---------- Passage for review ----------

VOA: Thousands of Libyan Anti-Aircraft Missiles Loose. Video shows Syrian Rebels with SA-7.

Last edited Sun Sep 30, 2012, 03:17 PM - Edit history (3)

News / Middle East http://www.voanews.com/content/syrian-rebels-step-up-efforts-to-get-anti-aircraft-missiles/1489899.html

Syrian Rebels Step Up Efforts to Get Anti-Aircraft Missiles

ON EDIT: Syrian opposition groups now have MANPADS. Video at 00:43, tall man with light blue pants in background row with SA-7.

Jamie Dettmer
August 16, 2012
ALEPPO, Syria - Syrian rebels are redoubling their efforts to acquire portable anti-aircraft missiles following government airstrikes on cities and towns in the north of the country. In the latest such strike, a Syrian Air Force jet bombed the rebel-held town of Azaz near the Turkish border, killing at least 50 people and wounding more than 100. Rebel commanders and activists say their buyers are now scouring the arms black markets in the region to get the shoulder-fired missiles that can counter the government airstrikes.

According to opposition activist “Tony” al-Taieb, who works with the rebel military council in Aleppo, representatives with cash from rich Syrian exiles are negotiating to buy the portable surface-to-air missiles, often called SAMS or MANPADS, for “Man-Portable-Air-Defense-System.”


“We need a no-fly zone and, failing that, anti-aircraft missiles,” says Zaher Sherkat, a 32-year-old commander of the rebel Abu Bakr brigade. The unit is now down to about 120 fighters after losing 20 men in the Aleppo fighting. “We have had 20 ‘martyrs’ from my brigade and about 30 wounded,” he says.

----------

Check your understanding:
• 1. According to the article on Syrian rebels and anti-aircraft missiles, whose cash do the representatives negotiating to buy the portable surface-to-air missiles have?
• 2. List every figure for people killed or wounded that the article on Syrian rebels and anti-aircraft missiles gives, covering both the strike on Azaz and the Abu Bakr brigade.

---------- Data excerpts ----------

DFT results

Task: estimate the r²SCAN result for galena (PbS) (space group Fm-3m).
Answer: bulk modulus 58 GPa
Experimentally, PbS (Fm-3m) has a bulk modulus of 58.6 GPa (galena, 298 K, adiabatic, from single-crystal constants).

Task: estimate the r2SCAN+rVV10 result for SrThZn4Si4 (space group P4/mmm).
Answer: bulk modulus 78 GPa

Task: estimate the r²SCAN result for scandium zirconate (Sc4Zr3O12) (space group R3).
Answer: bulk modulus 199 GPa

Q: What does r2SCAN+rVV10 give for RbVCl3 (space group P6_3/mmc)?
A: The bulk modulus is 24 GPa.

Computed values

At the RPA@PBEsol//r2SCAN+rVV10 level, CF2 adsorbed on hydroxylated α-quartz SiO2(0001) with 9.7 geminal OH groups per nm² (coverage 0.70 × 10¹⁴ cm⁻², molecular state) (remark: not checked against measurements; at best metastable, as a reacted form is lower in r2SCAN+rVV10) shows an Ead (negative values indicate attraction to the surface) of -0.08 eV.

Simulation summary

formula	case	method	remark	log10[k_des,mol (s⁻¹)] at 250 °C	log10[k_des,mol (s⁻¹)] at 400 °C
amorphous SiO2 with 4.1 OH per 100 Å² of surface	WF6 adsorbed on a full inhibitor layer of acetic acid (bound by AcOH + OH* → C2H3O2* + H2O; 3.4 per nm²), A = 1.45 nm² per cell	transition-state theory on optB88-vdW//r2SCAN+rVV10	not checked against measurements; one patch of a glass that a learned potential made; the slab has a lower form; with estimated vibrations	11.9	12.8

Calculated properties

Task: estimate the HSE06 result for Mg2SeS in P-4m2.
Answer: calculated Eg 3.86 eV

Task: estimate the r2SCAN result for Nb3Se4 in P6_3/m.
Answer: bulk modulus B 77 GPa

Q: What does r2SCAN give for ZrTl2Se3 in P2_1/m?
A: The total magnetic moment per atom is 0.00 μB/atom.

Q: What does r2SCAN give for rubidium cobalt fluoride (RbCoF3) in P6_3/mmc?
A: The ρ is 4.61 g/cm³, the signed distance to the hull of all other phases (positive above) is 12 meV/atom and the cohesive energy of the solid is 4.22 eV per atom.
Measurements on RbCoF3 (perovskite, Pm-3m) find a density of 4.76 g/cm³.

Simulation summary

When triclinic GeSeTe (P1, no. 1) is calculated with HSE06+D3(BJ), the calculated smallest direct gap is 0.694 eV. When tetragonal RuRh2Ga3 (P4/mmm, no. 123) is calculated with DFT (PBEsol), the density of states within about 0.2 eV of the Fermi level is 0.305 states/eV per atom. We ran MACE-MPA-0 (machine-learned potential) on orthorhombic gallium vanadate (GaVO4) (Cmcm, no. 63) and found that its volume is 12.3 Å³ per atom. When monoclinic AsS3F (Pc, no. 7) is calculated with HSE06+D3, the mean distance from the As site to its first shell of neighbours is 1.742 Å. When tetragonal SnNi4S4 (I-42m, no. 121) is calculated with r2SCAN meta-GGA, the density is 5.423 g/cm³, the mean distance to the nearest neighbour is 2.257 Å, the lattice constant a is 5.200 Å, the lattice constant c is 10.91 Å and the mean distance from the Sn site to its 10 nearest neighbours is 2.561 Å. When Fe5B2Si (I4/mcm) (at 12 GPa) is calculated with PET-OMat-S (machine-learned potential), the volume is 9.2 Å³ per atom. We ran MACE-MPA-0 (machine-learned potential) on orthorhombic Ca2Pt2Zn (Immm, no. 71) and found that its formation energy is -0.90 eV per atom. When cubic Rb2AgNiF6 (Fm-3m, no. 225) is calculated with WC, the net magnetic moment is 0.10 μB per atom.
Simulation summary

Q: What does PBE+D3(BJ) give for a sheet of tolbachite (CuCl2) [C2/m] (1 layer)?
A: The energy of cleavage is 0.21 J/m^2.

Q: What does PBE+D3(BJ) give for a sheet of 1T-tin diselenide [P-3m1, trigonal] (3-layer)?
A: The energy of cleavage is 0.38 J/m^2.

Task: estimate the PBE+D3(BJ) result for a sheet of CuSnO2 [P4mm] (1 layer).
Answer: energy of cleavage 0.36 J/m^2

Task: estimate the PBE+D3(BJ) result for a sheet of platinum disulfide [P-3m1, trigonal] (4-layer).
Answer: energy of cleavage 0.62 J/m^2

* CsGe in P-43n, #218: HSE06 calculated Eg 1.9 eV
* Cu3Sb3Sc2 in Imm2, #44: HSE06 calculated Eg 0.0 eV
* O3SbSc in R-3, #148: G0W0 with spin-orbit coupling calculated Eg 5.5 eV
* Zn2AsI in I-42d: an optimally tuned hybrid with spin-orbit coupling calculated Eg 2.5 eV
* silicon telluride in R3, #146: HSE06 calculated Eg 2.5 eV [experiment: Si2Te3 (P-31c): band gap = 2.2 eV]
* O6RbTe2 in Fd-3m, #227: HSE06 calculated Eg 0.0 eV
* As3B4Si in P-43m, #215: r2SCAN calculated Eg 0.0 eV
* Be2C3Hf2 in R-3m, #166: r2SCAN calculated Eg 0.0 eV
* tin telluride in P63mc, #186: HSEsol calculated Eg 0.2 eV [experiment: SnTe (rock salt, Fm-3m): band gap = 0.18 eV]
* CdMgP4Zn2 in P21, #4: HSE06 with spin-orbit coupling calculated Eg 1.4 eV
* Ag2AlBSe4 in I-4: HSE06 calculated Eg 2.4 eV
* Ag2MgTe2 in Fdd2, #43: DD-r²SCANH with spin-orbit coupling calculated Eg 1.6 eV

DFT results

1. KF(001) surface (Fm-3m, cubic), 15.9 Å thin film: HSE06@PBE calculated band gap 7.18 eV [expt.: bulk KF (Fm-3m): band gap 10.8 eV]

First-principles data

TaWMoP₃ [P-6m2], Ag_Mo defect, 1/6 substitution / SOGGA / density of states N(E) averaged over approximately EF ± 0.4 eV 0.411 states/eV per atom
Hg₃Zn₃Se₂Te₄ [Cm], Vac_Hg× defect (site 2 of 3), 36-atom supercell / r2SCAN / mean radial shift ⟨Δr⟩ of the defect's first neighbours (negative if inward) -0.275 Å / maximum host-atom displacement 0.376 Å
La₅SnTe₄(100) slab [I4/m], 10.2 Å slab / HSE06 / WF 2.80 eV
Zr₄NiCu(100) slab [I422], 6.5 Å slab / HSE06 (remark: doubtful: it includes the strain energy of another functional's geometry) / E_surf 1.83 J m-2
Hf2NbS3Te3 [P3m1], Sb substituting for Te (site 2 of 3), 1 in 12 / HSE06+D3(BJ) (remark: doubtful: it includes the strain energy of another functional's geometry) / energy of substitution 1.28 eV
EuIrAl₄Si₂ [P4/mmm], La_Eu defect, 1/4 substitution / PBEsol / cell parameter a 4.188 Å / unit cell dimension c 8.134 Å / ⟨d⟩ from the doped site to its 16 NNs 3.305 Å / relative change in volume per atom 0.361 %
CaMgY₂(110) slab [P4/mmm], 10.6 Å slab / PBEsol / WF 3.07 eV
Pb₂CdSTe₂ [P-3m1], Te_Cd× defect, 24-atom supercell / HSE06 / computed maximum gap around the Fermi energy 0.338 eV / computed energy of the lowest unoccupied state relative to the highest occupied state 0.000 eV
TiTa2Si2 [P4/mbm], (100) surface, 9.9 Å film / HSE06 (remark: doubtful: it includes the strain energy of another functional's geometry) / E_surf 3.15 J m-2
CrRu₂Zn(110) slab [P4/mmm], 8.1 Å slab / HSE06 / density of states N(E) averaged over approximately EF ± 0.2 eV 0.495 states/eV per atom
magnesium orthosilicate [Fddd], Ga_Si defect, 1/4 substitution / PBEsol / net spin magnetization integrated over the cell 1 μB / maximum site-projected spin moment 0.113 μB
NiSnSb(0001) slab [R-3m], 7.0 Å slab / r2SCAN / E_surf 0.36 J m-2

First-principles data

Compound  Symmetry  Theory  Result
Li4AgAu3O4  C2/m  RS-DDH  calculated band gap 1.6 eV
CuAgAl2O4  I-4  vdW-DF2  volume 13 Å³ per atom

----------

Task responses:
• 1. They have cash from rich Syrian exiles.

• 2.
- Azaz, killed: at least 50
- Azaz, wounded: more than 100
- Abu Bakr brigade, killed ("martyrs"): 20
- Abu Bakr brigade, wounded: about 30